Give back all the data exactly as it was written.

# [Supplied information]
★ ★ ★ ★ ★ ★ ★

Computed values

## MoRh2Cu [Pmmm]
r2SCAN results
V/N: 14 Å^3/atom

First-principles data

SrCa2As2 (P-3m1), +2.4% biaxial strain in the (0001) plane by mBEEF -> energy relative to the unstrained structure 8.268 meV per atom, average in-plane stress (σ_xx + σ_yy)/2 (tensile > 0) 1.712 GPa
Computed values

| compound | system | functional | length of the new Zr-N bond in the product [Å] |
|---|---|---|---|
| β-Si₃N₄(0001) with mixed NH₂ (6.0 per nm²) and NH (6.0 per nm²) termination | reaction N-H* + Zr(NMe2)4 → N-Zr(NMe2)3* + HNMe2 (first ligand exchange), slab model with a 1.50 nm² lateral cell | r2SCAN+rVV10 | 2.14 |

First-principles data

According to HSE06 hybrid DFT, FeTe in #63 (at the lattice parameters of VTe) has a net magnetic moment μ of 0.02 μB per atom.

r2SCAN meta-GGA run on tetragonal PdS finished: √⟨u²⟩ per Cartesian component for Pd at 298 K = 0.077 Å, √⟨u²⟩ per Cartesian component for S at 298 K = 0.076 Å
r2SCAN meta-GGA run on orthorhombic Al2 O6 Se1 (#58) finished: √⟨u²⟩ per Cartesian component for Al at 298 K = 0.057 Å, √⟨u²⟩ per Cartesian component for Se at 298 K = 0.048 Å, √⟨u²⟩ per Cartesian component for O at 298 K = 0.062 Å
r2SCAN meta-GGA run on double perovskite La₂MgZrO₆ finished: √⟨u²⟩ per Cartesian component for La at 298 K = 0.074 Å, √⟨u²⟩ per Cartesian component for Mg at 298 K = 0.070 Å, √⟨u²⟩ per Cartesian component for Zr at 298 K = 0.061 Å, √⟨u²⟩ per Cartesian component for O at 298 K = 0.085 Å
r2SCAN+U run on cubic Mn2 O7 Sc2 (#227) finished: √⟨u²⟩ per Cartesian component for Mn at 298 K = 0.050 Å, √⟨u²⟩ per Cartesian component for Sc at 298 K = 0.098 Å, √⟨u²⟩ per Cartesian component for O at 298 K = 0.070 Å
r2SCAN meta-GGA run on monoclinic C2 Li2 O4 (#14) finished: √⟨u²⟩ per Cartesian component for Li at 298 K = 0.146 Å, √⟨u²⟩ per Cartesian component for C at 298 K = 0.099 Å, √⟨u²⟩ per Cartesian component for O at 298 K = 0.123 Å
r2SCAN+U run on βII-Li₂MnSiO₄ finished: √⟨u²⟩ per Cartesian component for Li at 298 K = 0.102 Å, √⟨u²⟩ per Cartesian component for Mn at 298 K = 0.088 Å, √⟨u²⟩ per Cartesian component for Si at 298 K = 0.069 Å, √⟨u²⟩ per Cartesian component for O at 298 K = 0.085 Å
r2SCAN+rVV10 run on Cu2ZnGeTe4 (I-42m) finished: √⟨u²⟩ per Cartesian component for Cu at 298 K = 0.126 Å, √⟨u²⟩ per Cartesian component for Zn at 298 K = 0.122 Å, √⟨u²⟩ per Cartesian component for Ge at 298 K = 0.100 Å, √⟨u²⟩ per Cartesian component for Te at 298 K = 0.103 Å
r2SCAN+rVV10 run on Ho2MgSe4 (Fd-3m) finished: √⟨u²⟩ per Cartesian component for Ho at 298 K = 0.103 Å, √⟨u²⟩ per Cartesian component for Mg at 298 K = 0.110 Å, √⟨u²⟩ per Cartesian component for Se at 298 K = 0.103 Å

r²SCAN+rVV10 predicts that Sc2Ge2Se2S3 in P3m1 (-1% biaxial strain parallel to (0001)) has an E_strained − E_unstrained of 1.820 meV/atom and a mean biaxial stress (tension positive) of -1.364 GPa. GGA-PBE predicts that SnIn3 in Cmmm (+0.75% biaxial strain parallel to (010)) has an electronic density of states near the Fermi level (within about 0.2 eV) of 0.473 states/eV per atom, a mean Fermi speed of 9.588 10⁵ m/s, an E_strained − E_unstrained of 0.637 meV/atom and a mean biaxial stress (tension positive) of 0.483 GPa. DFT-LDA gives NiPt7Ge2Si6 in Pm (+0.8% uniaxial strain parallel to [100]) a mean atomic volume of 14.7 A^3/atom. rev-vdW-DF2 predicts that rock salt CdS in Fm-3m (remark: doubtful; without LO-TO splitting) has an ω_max(Γ) of 136 cm-1. In the lab, CdS (F-43m) shows a highest zone-centre phonon of 246 cm⁻¹ (film, 4.1 nm, 100 K, in situ resonant Raman). PBE0 gives Mg2Ge3O8 in P6_3mc a calculated direct band gap of 5.126 eV. PET-OMAD-S (machine-learned potential) predicts that Ga5In3Sb8 in Pm has a lowest optical phonon frequency at Γ (imaginary shown as negative) of 27.45 cm-1. PET-OMat-S+D3(BJ) (machine-learned potential) gives wurtzite CdTe in P6_3mc a mean atomic volume of 34.7 A^3/atom. As measured, CdTe (F-43m) has a volume of 34.01 Å³/atom (diffraction). r2SCAN meta-GGA gives wolframite-type NbScO4 (+2% biaxial strain parallel to (001)) a lattice constant a of 4.925 angstrom, a unit-cell parameter b of 5.808 angstrom, a c-axis length of 5.014 angstrom, a density of 4.675 g cm⁻³, a mean nearest-neighbor separation of 1.949 angstrom and a longest O bond length in the first coordination shell of 2.248 angstrom. GFN1-xTB (tight binding) predicts that InN in F-43m has a mean atomic volume of 17.4 A^3/atom. Experiment gives InN (P63mc) a volume of 15.39 Å³/atom (diffraction). rev-vdW-DF2 predicts that HfSSe in P3m1 (-3.6% biaxial strain in the (0001) plane) (remark: without LO-TO splitting) has an ω_max(Γ) of 318 cm-1. PET-OMAD-S (machine-learned potential) predicts that Hf3Si3N8 in R3 has a polycrystalline shear modulus in the Voigt-Reuss-Hill approximation of 73.19 GPa, an aggregate Young's modulus Y (VRH) of 190.3 GPa, an elastic tensor component C11 of 225.6 GPa, an elastic tensor component C12 of 112.2 GPa, an elastic tensor component C13 of 99.93 GPa and an elastic tensor component C33 of 377.6 GPa. GLLB-SC gives Mg4GeSiO8 in P3m1 (-0.8% uniaxial strain along [0001]) a directionally averaged hole effective mass (harmonic mean) of 5.247 mₑ. PET-MAD-S 1.6 (machine-learned potential) gives Sn5S4Se in Immm (+2% biaxial strain in (001), no Poisson relaxation) an E_strained − E_unstrained of 7.500 meV/atom and a mean biaxial stress (tension positive) of 2.279 GPa. rVV10 gives GaAsP2S6 in R3 a lowest optical phonon frequency at Γ (imaginary shown as negative) of 35.23 cm-1. GGA-PBEsol predicts that FeRuSi2 in P4/mmm (at a pressure of 6 GPa) has an electronic density of states near the Fermi level (within about 0.2 eV) of 0.284 states/eV per atom and a mean Fermi speed of 2.905 10⁵ m/s. PBE+D3(BJ) predicts that Sn3HfS8 in C2/m (+1% biaxial strain parallel to (100)) has a directionally averaged hole effective mass (harmonic mean) of 0.508 mₑ, an E_strained − E_unstrained of 1.933 meV/atom and a mean biaxial stress (tension positive) of 1.412 GPa.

★ ★ ★ ★ ★ ★ ★

# [Result of this task]
Computed values

## MoRh2Cu [Pmmm]
r2SCAN results
V/N: 14 Å^3/atom

First-principles data

SrCa2As2 (P-3m1), +2.4% biaxial strain in the (0001) plane by mBEEF -> energy relative to the unstrained structure 8.268 meV per atom, average in-plane stress (σ_xx + σ_yy)/2 (tensile > 0) 1.712 GPa
Computed values

| compound | system | functional | length of the new Zr-N bond in the product [Å] |
|---|---|---|---|
| β-Si₃N₄(0001) with mixed NH₂ (6.0 per nm²) and NH (6.0 per nm²) termination | reaction N-H* + Zr(NMe2)4 → N-Zr(NMe2)3* + HNMe2 (first ligand exchange), slab model with a 1.50 nm² lateral cell | r2SCAN+rVV10 | 2.14 |

First-principles data

According to HSE06 hybrid DFT, FeTe in #63 (at the lattice parameters of VTe) has a net magnetic moment μ of 0.02 μB per atom.

r2SCAN meta-GGA run on tetragonal PdS finished: √⟨u²⟩ per Cartesian component for Pd at 298 K = 0.077 Å, √⟨u²⟩ per Cartesian component for S at 298 K = 0.076 Å
r2SCAN meta-GGA run on orthorhombic Al2 O6 Se1 (#58) finished: √⟨u²⟩ per Cartesian component for Al at 298 K = 0.057 Å, √⟨u²⟩ per Cartesian component for Se at 298 K = 0.048 Å, √⟨u²⟩ per Cartesian component for O at 298 K = 0.062 Å
r2SCAN meta-GGA run on double perovskite La₂MgZrO₆ finished: √⟨u²⟩ per Cartesian component for La at 298 K = 0.074 Å, √⟨u²⟩ per Cartesian component for Mg at 298 K = 0.070 Å, √⟨u²⟩ per Cartesian component for Zr at 298 K = 0.061 Å, √⟨u²⟩ per Cartesian component for O at 298 K = 0.085 Å
r2SCAN+U run on cubic Mn2 O7 Sc2 (#227) finished: √⟨u²⟩ per Cartesian component for Mn at 298 K = 0.050 Å, √⟨u²⟩ per Cartesian component for Sc at 298 K = 0.098 Å, √⟨u²⟩ per Cartesian component for O at 298 K = 0.070 Å
r2SCAN meta-GGA run on monoclinic C2 Li2 O4 (#14) finished: √⟨u²⟩ per Cartesian component for Li at 298 K = 0.146 Å, √⟨u²⟩ per Cartesian component for C at 298 K = 0.099 Å, √⟨u²⟩ per Cartesian component for O at 298 K = 0.123 Å
r2SCAN+U run on βII-Li₂MnSiO₄ finished: √⟨u²⟩ per Cartesian component for Li at 298 K = 0.102 Å, √⟨u²⟩ per Cartesian component for Mn at 298 K = 0.088 Å, √⟨u²⟩ per Cartesian component for Si at 298 K = 0.069 Å, √⟨u²⟩ per Cartesian component for O at 298 K = 0.085 Å
r2SCAN+rVV10 run on Cu2ZnGeTe4 (I-42m) finished: √⟨u²⟩ per Cartesian component for Cu at 298 K = 0.126 Å, √⟨u²⟩ per Cartesian component for Zn at 298 K = 0.122 Å, √⟨u²⟩ per Cartesian component for Ge at 298 K = 0.100 Å, √⟨u²⟩ per Cartesian component for Te at 298 K = 0.103 Å
r2SCAN+rVV10 run on Ho2MgSe4 (Fd-3m) finished: √⟨u²⟩ per Cartesian component for Ho at 298 K = 0.103 Å, √⟨u²⟩ per Cartesian component for Mg at 298 K = 0.110 Å, √⟨u²⟩ per Cartesian component for Se at 298 K = 0.103 Å

r²SCAN+rVV10 predicts that Sc2Ge2Se2S3 in P3m1 (-1% biaxial strain parallel to (0001)) has an E_strained − E_unstrained of 1.820 meV/atom and a mean biaxial stress (tension positive) of -1.364 GPa. GGA-PBE predicts that SnIn3 in Cmmm (+0.75% biaxial strain parallel to (010)) has an electronic density of states near the Fermi level (within about 0.2 eV) of 0.473 states/eV per atom, a mean Fermi speed of 9.588 10⁵ m/s, an E_strained − E_unstrained of 0.637 meV/atom and a mean biaxial stress (tension positive) of 0.483 GPa. DFT-LDA gives NiPt7Ge2Si6 in Pm (+0.8% uniaxial strain parallel to [100]) a mean atomic volume of 14.7 A^3/atom. rev-vdW-DF2 predicts that rock salt CdS in Fm-3m (remark: doubtful; without LO-TO splitting) has an ω_max(Γ) of 136 cm-1. In the lab, CdS (F-43m) shows a highest zone-centre phonon of 246 cm⁻¹ (film, 4.1 nm, 100 K, in situ resonant Raman). PBE0 gives Mg2Ge3O8 in P6_3mc a calculated direct band gap of 5.126 eV. PET-OMAD-S (machine-learned potential) predicts that Ga5In3Sb8 in Pm has a lowest optical phonon frequency at Γ (imaginary shown as negative) of 27.45 cm-1. PET-OMat-S+D3(BJ) (machine-learned potential) gives wurtzite CdTe in P6_3mc a mean atomic volume of 34.7 A^3/atom. As measured, CdTe (F-43m) has a volume of 34.01 Å³/atom (diffraction). r2SCAN meta-GGA gives wolframite-type NbScO4 (+2% biaxial strain parallel to (001)) a lattice constant a of 4.925 angstrom, a unit-cell parameter b of 5.808 angstrom, a c-axis length of 5.014 angstrom, a density of 4.675 g cm⁻³, a mean nearest-neighbor separation of 1.949 angstrom and a longest O bond length in the first coordination shell of 2.248 angstrom. GFN1-xTB (tight binding) predicts that InN in F-43m has a mean atomic volume of 17.4 A^3/atom. Experiment gives InN (P63mc) a volume of 15.39 Å³/atom (diffraction). rev-vdW-DF2 predicts that HfSSe in P3m1 (-3.6% biaxial strain in the (0001) plane) (remark: without LO-TO splitting) has an ω_max(Γ) of 318 cm-1. PET-OMAD-S (machine-learned potential) predicts that Hf3Si3N8 in R3 has a polycrystalline shear modulus in the Voigt-Reuss-Hill approximation of 73.19 GPa, an aggregate Young's modulus Y (VRH) of 190.3 GPa, an elastic tensor component C11 of 225.6 GPa, an elastic tensor component C12 of 112.2 GPa, an elastic tensor component C13 of 99.93 GPa and an elastic tensor component C33 of 377.6 GPa. GLLB-SC gives Mg4GeSiO8 in P3m1 (-0.8% uniaxial strain along [0001]) a directionally averaged hole effective mass (harmonic mean) of 5.247 mₑ. PET-MAD-S 1.6 (machine-learned potential) gives Sn5S4Se in Immm (+2% biaxial strain in (001), no Poisson relaxation) an E_strained − E_unstrained of 7.500 meV/atom and a mean biaxial stress (tension positive) of 2.279 GPa. rVV10 gives GaAsP2S6 in R3 a lowest optical phonon frequency at Γ (imaginary shown as negative) of 35.23 cm-1. GGA-PBEsol predicts that FeRuSi2 in P4/mmm (at a pressure of 6 GPa) has an electronic density of states near the Fermi level (within about 0.2 eV) of 0.284 states/eV per atom and a mean Fermi speed of 2.905 10⁵ m/s. PBE+D3(BJ) predicts that Sn3HfS8 in C2/m (+1% biaxial strain parallel to (100)) has a directionally averaged hole effective mass (harmonic mean) of 0.508 mₑ, an E_strained − E_unstrained of 1.933 meV/atom and a mean biaxial stress (tension positive) of 1.412 GPa.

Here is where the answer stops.